What You Need to Know About Stock Dividend Dates
This date, also known as the announcement date, is the date on which a company declares it will pay a dividend.
Once a company declares that it will pay a dividend, it then sets the date--the record date--by which you must be a shareholder to receive the dividend.
Ex-Dividend Date (usu. record date - 2 for cash dividends, or record date + 1 for share dividends)
To further complicate matters, dividend-paying stocks also have what are called ex-dividend dates--usually two business days before the record date. If you buy or sell shares of stock between the ex-dividend date and the record date, the stock is said to trade without its dividend during that period. In practical terms, that means that the former owner of the stock--and not its new buyer--will receive the dividend if the transaction occurred on or after the ex-dividend date. If you buy a dividend-paying stock before the ex-dividend date, you will receive the upcoming dividend payment. The reverse is also true: If you sell your stock before the ex-dividend date, you give up your right to claim the dividend.

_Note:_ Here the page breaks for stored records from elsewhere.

According to ML-r2SCAN with HSE06 band edges, ZrAg on AlGaN2(0001) (remark: this method failed a lab check) has an electron barrier of 1.49 eV.
At the ML-r2SCAN+rVV10 level, amorphous Al82Si10Ta8 oxide (remark: a learned potential made the glass) shows a density of 3.68 g/cm³.
According to ML-r²SCAN, Ir<sub>2</sub>Ta<sub>12</sub>O<sub>19</sub> (P4<sub>2</sub>/nmc) has a predicted band gap of 0.00 eV.
According to ML-r2SCAN+rVV10, the monolayer arsenene/VTe<sub>2</sub> interface has a unrelaxed work of separation of 0.26 J/m².
According to ML-r²SCAN, Y8Ag6PdRh (Ima2) has a plasma frequency of 3.44 eV.
At the ML-r2SCAN with HSE06's shift level, amorphous Ge21Sb19Te35Se25 (remark: a learned potential made the glass; this method failed a lab check) shows a predicted Tauc gap of 0.84 eV.
At the ML-r²SCAN level, Rh<sub>10</sub>Pt<sub>10</sub>V<sub>4</sub>Tl<sub>3</sub>Sm (R-3m) shows a plasma frequency of 2.78 eV.
At the ML-r²SCAN level, Ga<sub>2</sub>GeO<sub>5</sub> (P4<sub>2</sub>/mnm) shows a predicted band gap of 2.95 eV.
According to ML-r2SCAN+rVV10 with HSE06 band edges, Br at the Te position (Br<sub>Te</sub>) in ordered ZnTe<sub>0.8</sub>S<sub>0.2</sub> (Imm2) (in the growth that favours it most) (remark: further charges may be stable) has a formation energy with Fermi level in mid gap of 0.45 eV.
According to ML-HSE06 + spin-orbit coupling, In0.25Al0.75As0.9375P0.0625/Ge on Si(001) (remark: this method failed a lab check) has an electron barrier from the first layer into the second of 0.18 eV.
According to ML-HSE, CoZn<sub>4</sub>S<sub>5</sub> (P3m1) has a predicted band gap of 3.02 eV.
At the ML-HSE06 + spin-orbit coupling level, the GaAsSb (Sb content 62.5%)–AlSb heterointerface on a (001) GaSb substrate (remark: this method failed a lab check) shows an electron barrier from the first layer into the second of 0.83 eV.
At the ML-r²SCAN level, In<sub>2</sub>Au<sub>2</sub>Ca (P2<sub>1</sub>/m) shows a plasma frequency of 4.84 eV.
At the ML-HSE level, SnHf<sub>2</sub>Pt<sub>3</sub>S<sub>12</sub> (C2/m) shows a predicted band gap of 1.69 eV.
According to ML-r²SCAN, the (-111) surface plane of C<sub>15</sub>H<sub>8</sub>OCl<sub>4</sub> (P1) (from the bulk band edges) has an ionization energy of 5.79 eV.
At the ML-r2SCAN+rVV10 level, the (210) surface plane of PtPdLiSb (F-43m) shows a work function of 4.19 eV.
At the ML-r2SCAN+rVV10 level, AlF<sub>3</sub> (10-14) grown on trigonal GeO<sub>2</sub> (10-11), lattice match 3 (remark: this method failed a lab check) shows a work of separation of 1.36 J/m².
At the ML-r2SCAN with HSE06's shift level, non-crystalline Si<sub>0.75</sub>Ba<sub>0.2</sub>La<sub>0.05</sub>O<sub>1.775</sub> (remark: a learned potential made the glass; this method failed a lab check) shows a predicted Tauc gap of 6.46 eV.
At the ML-r²SCAN level, the interface between VNi<sub>3</sub> and InGaP<sub>2</sub> (001) shows an interface energy of 0.30 J/m².
At the ML-r2SCAN+rVV10 with HSE06 band edges level, the monolayer MoSi<sub>2</sub>N<sub>4</sub>/Bi (01-12) interface (remark: this method failed a lab check) shows an electron barrier of 0.38 eV.
According to ML-r²SCAN, the germanium–vanadium anti-site defect pair in V<sub>5</sub>Ge<sub>3</sub> (I4/mcm) (charge: 0) has an energy to exchange two nearby atoms of 2.89 eV.
According to ML-r2SCAN+rVV10, the (0001) surface plane of AlLaGeTe (P-3m1) has a surface energy of 0.11 J/m².
At the ML-r2SCAN with HSE06 band edges level, interstitial H in SnGeO4 (Cmmm) (in the growth that favours it most) (remark: further charges may be stable) shows a formation energy with Fermi level in mid gap of -0.32 eV.
At the ML-r2SCAN+rVV10 level, the (0001) surface plane of Sn<sub>2</sub>MgCaO<sub>6</sub> (R3) (from the bulk band edges) shows an ionization energy of 5.35 eV.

Learned estimates of DFT results.

We ran ML-r2SCAN on LaS on InP(110) and found that its interface energy is 0.42 J/m².

When Sr-site Li (Li_Sr) in SrNa4P2 in R-3m (at the defect's most favorable μ limit) is calculated with ML-r²SCAN with HSE06 band edges (remark: further charges may be stable), the formation energy with Fermi level in mid gap is 0.97 eV.

When ordered K0.5Na1.5ZrUO6 in Pca21 is calculated with ML-HSE06, the electronic permittivity is 3.60.

We ran ML-HSE06 on ordered CaMo0.5W0.5N2 in P63/mmc and found that its static dielectric constant is 20.8.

While cash dividends are the most common form of dividend payment, sometimes a company will pay a dividend in additional shares of the company rather than cash. In that case, the ex-dividend date is the first business day after the stock dividend is paid (and is obviously also after the record date). Thus, if you sell your stock before the ex-dividend date and the company has distributed additional shares, you have sold away your right to that stock dividend, too.
The payment date is straightforward: It's the date that dividend checks are mailed or deposited in shareholders' accounts.